Hardware is gating the rate of progress in Artificial Intelligence. Bill Dally is the Chief Scientist and Senior Vice President of Research, Nvidia.
Moore’s law is not providing performance gains but improvement is being made with specialized chips.
Powerful new AI chips are developed to improve the speed and efficiency of today’s systems.
The Nvidia Turing Chip was introduced last year. It achieves its performance through specialization.
Nvidia Turing has a Tensor Core at its heart. It does a 4X4 multiplication matrix. This performs 128 operations in one command. Deep Learning acceleration is mainly this matrix multiplication.
Nvidia has improved inference improvement by 110X in 6 years and Single chip inference was improved by 66X in 6 years.
Nvidia chips went from 28 nanometers to 16 nanometers. This gained 28% of the improvement.
Turing added integer tensor cores.
NVIDIA Chief Scientist Bill Dally gave a talk 6 months ago at the GPU Technology Conference Israel 2018 in Tel Aviv, where he discusses accelerated platforms and the future of computing.
Hotchips gave a 2018 tutorial on deep learning accelerators. They provide a very brief introduction to Deep Neural Nets and their applications in computer vision, speech recognition, and other areas. We review the two key computational elements of Deep Neural Nets: inference and training in regards to their compute and memory requirements. Finally, we review popular target architectures for supporting these applications, including CPUs, GPUs, and custom DNN accelerators, including a discussion around common micro-architectures for acceleration of typical computational patterns and computational considerations around batch sizes, quantization and pruning.In the second portion of this tutorial we turn our focus to the problem of accelerating inference in edge devices.

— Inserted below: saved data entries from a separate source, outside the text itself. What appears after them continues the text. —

Formula & Space group & Case & Method & Remark & Result \\
\hline
(110)-oriented pseudobrookite-type CoTi$_{2}$O$_{5}$ surface & - & on: cation & r2SCAN+U & - & H$_{2}$O adsorption energy at a metal or metalloid cation site -0.93 eV; NH$_{3}$ adsorption energy at a metal or metalloid cation site -1.09 eV; adsorption energy difference (H$_{2}$O minus NH$_{3}$) at a metal or metalloid cation site 0.15 eV \\
(110)-oriented Sc$_{4}$Mg$_{3}$Cu surface & P4/mmm, tetragonal & - & PBEsol & - & WF 3.50 eV \\
(110)-oriented AgAu$_{7}$ surface & Fm$\bar{3}$m, cubic & - & r2SCAN+rVV10 & - & WF 5.01 eV \\
Zn5Se4S & R3m & neutral Se vacancy, Se-rich & HSE06 & - & E$_{f}$ 3.83 eV \\
AgZnInSe$_{3}$ & Cm, monoclinic & carbon interstitial defect & r2SCAN+rVV10, against HSE06's band edges & - & donor level below the CBM 0.72 eV; deepest defect transition level, from the nearer of the VBM and CBM 0.23 eV \\
AgGe$_{2}$As$_{3}$ & Cc, monoclinic & - & r2SCAN+rVV10 & - & calculated energy gap 0.00 eV \\
(131)-oriented Y$_{5}$ScN$_{6}$ surface & C2/m, monoclinic & - & r2SCAN+rVV10 & - & surface formation energy 1.33 J/m^2 \\
Li$_{2}$CeP$_{2}$ & P$\bar{3}$m1, trigonal & - & r2SCAN & - & total magnetic moment per atom 0.00 Bohr magnetons per atom \\
Zr5Sb3 & P63/mcm & (0001) surface & r2SCAN & - & WF 3.24 eV \\
GdMo$_{5}$O$_{8}$ & P2$_{1}$/c, monoclinic & - & r2SCAN+U & - & total magnetic moment per atom 0.00 Bohr magnetons per atom \\
(102)-oriented ordered In$_{0.75}$Ga$_{0.25}$Sb surface & I$\bar{4}$2m, tetragonal & - & r2SCAN & on (102), C next to Ga, H to Sb & CH$_{4}$ dissociated-state energy with the fragments next to each other (r2SCAN meta-GGA) 0.84 eV \\
(111)-oriented SrIr$_{4}$In$_{2}$Ge$_{4}$ surface & I$\bar{4}$2m, tetragonal & - & r2SCAN & may be polar & surface formation energy 1.42 J/m^2 \\
CoNi2 & Immm & - & r2SCAN & - & atomic volume 10.5 Å3/atom \\
Ga35AlSe36 & P3m1 & - & HSE06+D3 & - & heat of formation -0.68 eV atom⁻¹ \\
ordered Mg$_{0.2}$Hg$_{0.8}$Te & I$\bar{4}$m2, tetragonal & copper interstitial defect & r2SCAN & - & binding energy E$_{b}$ of one inserted Cu atom -1.20 eV; ΔV on adding one Cu atom 20.0 Å3; change in total cell magnetisation on addition of one copper atom 0.00 μB \\
Pt$_{7}$Ag & Fm$\bar{3}$m, cubic & - & r2SCAN & - & elastic shear modulus 69 GPa; tensile modulus 189 GPa \\
LaRh$_{6}$Ge$_{4}$ & P$\bar{6}$m2, hexagonal & - & r2SCAN & - & elastic shear modulus 82 GPa; tensile modulus 216 GPa \\
Bi3InTe6 & Cm & - & HSE06 & - & calculated energy gap 0.70 eV \\
orthorhombic PtGe & - & - & r2SCAN & metallic, and in good metals electrons carry most of the heat & electronic thermal conductivity from the Wiedemann–Franz law at room temperature 33.00 W/m·K; Debye-averaged speed of sound 2.41 km s⁻¹; fastest elastic wave speed in any crystal direction 4.40 km s⁻¹; minimum acoustic velocity v$_{min}$ over all propagation directions 1.87 km s⁻¹; characteristic acoustic impedance of the polycrystalline material 57.5 MRayl; amorphous limit of the lattice thermal conductivity at room temperature from the Cahill model 0.69 W/m·K \\
ordered Mg$_{0.4}$Hg$_{0.4}$Cd$_{0.2}$Se & I$\bar{4}$m2, tetragonal & - & r2SCAN+rVV10 & - & atomic volume 27.6 Å3/atom \\
Pr$_{9}$In$_{3}$N$_{2}$ & P$\bar{3}$m1, trigonal & - & r2SCAN & 4f moments left out & total magnetic moment per atom 0.00 Bohr magnetons per atom \\
TiNbB$_{2}$ & Amm2, orthorhombic & - & r2SCAN+rVV10 & - & K$_{0}$ 247 GPa \\
Pb$_{3}$As$_{2}$ & R$\bar{3}$m, rhombohedral & compare: elements & LDA & - & LDA equilibrium volume 27.21 Å3/atom; energy of formation ΔE$_{f}$ (DFT-LDA) -0.015 eV atom⁻¹ \\
Ni3Sn-type GdAl$_{3}$ & - & - & r2SCAN, from the Fermi surface & - & average Drude plasma frequency 3.67 eV \\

DFT results

According to DFT (r2SCAN), K2Na2Sm4Nb2O13 (C2/c, no. 15) (remark: 4f levels left out) has a dE_g/dP of 14.6 meV/GPa, a calculated slope of E_g versus the natural logarithm of volume of -1.31 eV, a calculated dE_g^dir/d ln V of -1.27 eV and a bulk modulus −V(∂P/∂V) of 89.9 GPa.
According to DFT (r2SCAN), PdPtB (Pmn21, no. 31) has a mean Bader effective charge Q_B of Pd of 0.00 e, a mean Bader effective charge Q_B of Pt of -0.34 e and a mean Bader effective charge Q_B of B of 0.35 e.
According to r2SCAN+rVV10, C12H14Cl2 (P21/c, no. 14) has a hole effective mass at 18° from the a axis of 3.7 m₀, a m_h* (∥ b) of 6.0 m₀ and an effective hole mass along a direction tilted 18° from the normal to the a–b plane of 8.5 m₀.
At the r2SCAN+U level, SrGaMoO5 (C2/c, no. 15) shows an average Bader volume of Sr of 16.9 Å³, an average Bader volume of Ga of 9.0 Å³, an average Bader volume of Mo of 9.2 Å³ and an average Bader volume of O of 14.6 Å³.
At the DFT (r2SCAN) level, Hf3NiBe2Al3 (P-62m) shows a closest Be–Al contact distance of 2.43 Å, a closest Ni–Al contact distance of 2.50 Å and a closest Hf–Ni contact distance of 2.64 Å.
At the DFT (r2SCAN) level, Sr2Ag3ZnSn4 (P-4m2, no. 115) shows a perceptual lightness L* of 74, an a* of -4, a CIELAB b* (+ yellow, − blue) of -4 and a chroma C* of 5.
According to DFT (r2SCAN), Tm2NiAs2 (P63/mmc) has a ρλ figure of merit along the worst transport axis of 63.0 ×10⁻¹⁶ Ω m².
According to DFT (r2SCAN), YMn2Si2C (P4/mmm, no. 123) has a mean Bader effective charge Q_B of Y of 1.71 e, a mean Bader effective charge Q_B of Mn of 0.57 e, a mean Bader effective charge Q_B of Si of -0.71 e and a mean Bader effective charge Q_B of C of -1.43 e.
At the r2SCAN+rVV10 level, BaSrAs3 (Cmmm) shows a shortest As–As distance of 2.58 Å, a closest Sr–As contact distance of 3.23 Å and a closest Ba–As contact distance of 3.41 Å.
According to r2SCAN shifted to the HSE06 gap, RaGdCuO2(BO3) (P4bm, no. 100) has an energy at which direct absorption first reaches 1 per micrometre of 3.55 eV, a calculated optical absorption onset relative to E_g of 0.75 eV, an energy at which direct absorption first reaches 10 per micrometre of 3.55 eV, a coefficient of direct absorption for 589 nm light of 0.00 per μm and an ideal solar cell efficiency for a 0.5 μm thick absorber with direct absorption only of 0.8 %.
According to DFT (r2SCAN), NiAu3 (I4/mmm, no. 139) has a bare Drude plasma energy of 5.04 eV, a quasi-static Q_LSPR (−ε_1/ε_2) at 633 nm of 0.39, a solar absorptance of an opaque sample of 32 %, a visible transmittance T_vis at a film thickness of 10 nm of 24 % and an interband ε_2 averaged over 800–2500 nm of 45.
At the r2SCAN+rVV10 level, La4BiSe3 (I4/mmm) shows a calculated energy gap of 0.00 eV.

Nvidia is projecting forward and most of the energy of future chips is in data movement and memory. Most of the work is not for processing and calculation.
They need to get 70 femtojoule or less per MAC. They are considering analog.
AI hardware needs to put most of its work in simulation and training.
Nvidia eats its own dogfood and uses its AI chips for improving their own hardware and applications.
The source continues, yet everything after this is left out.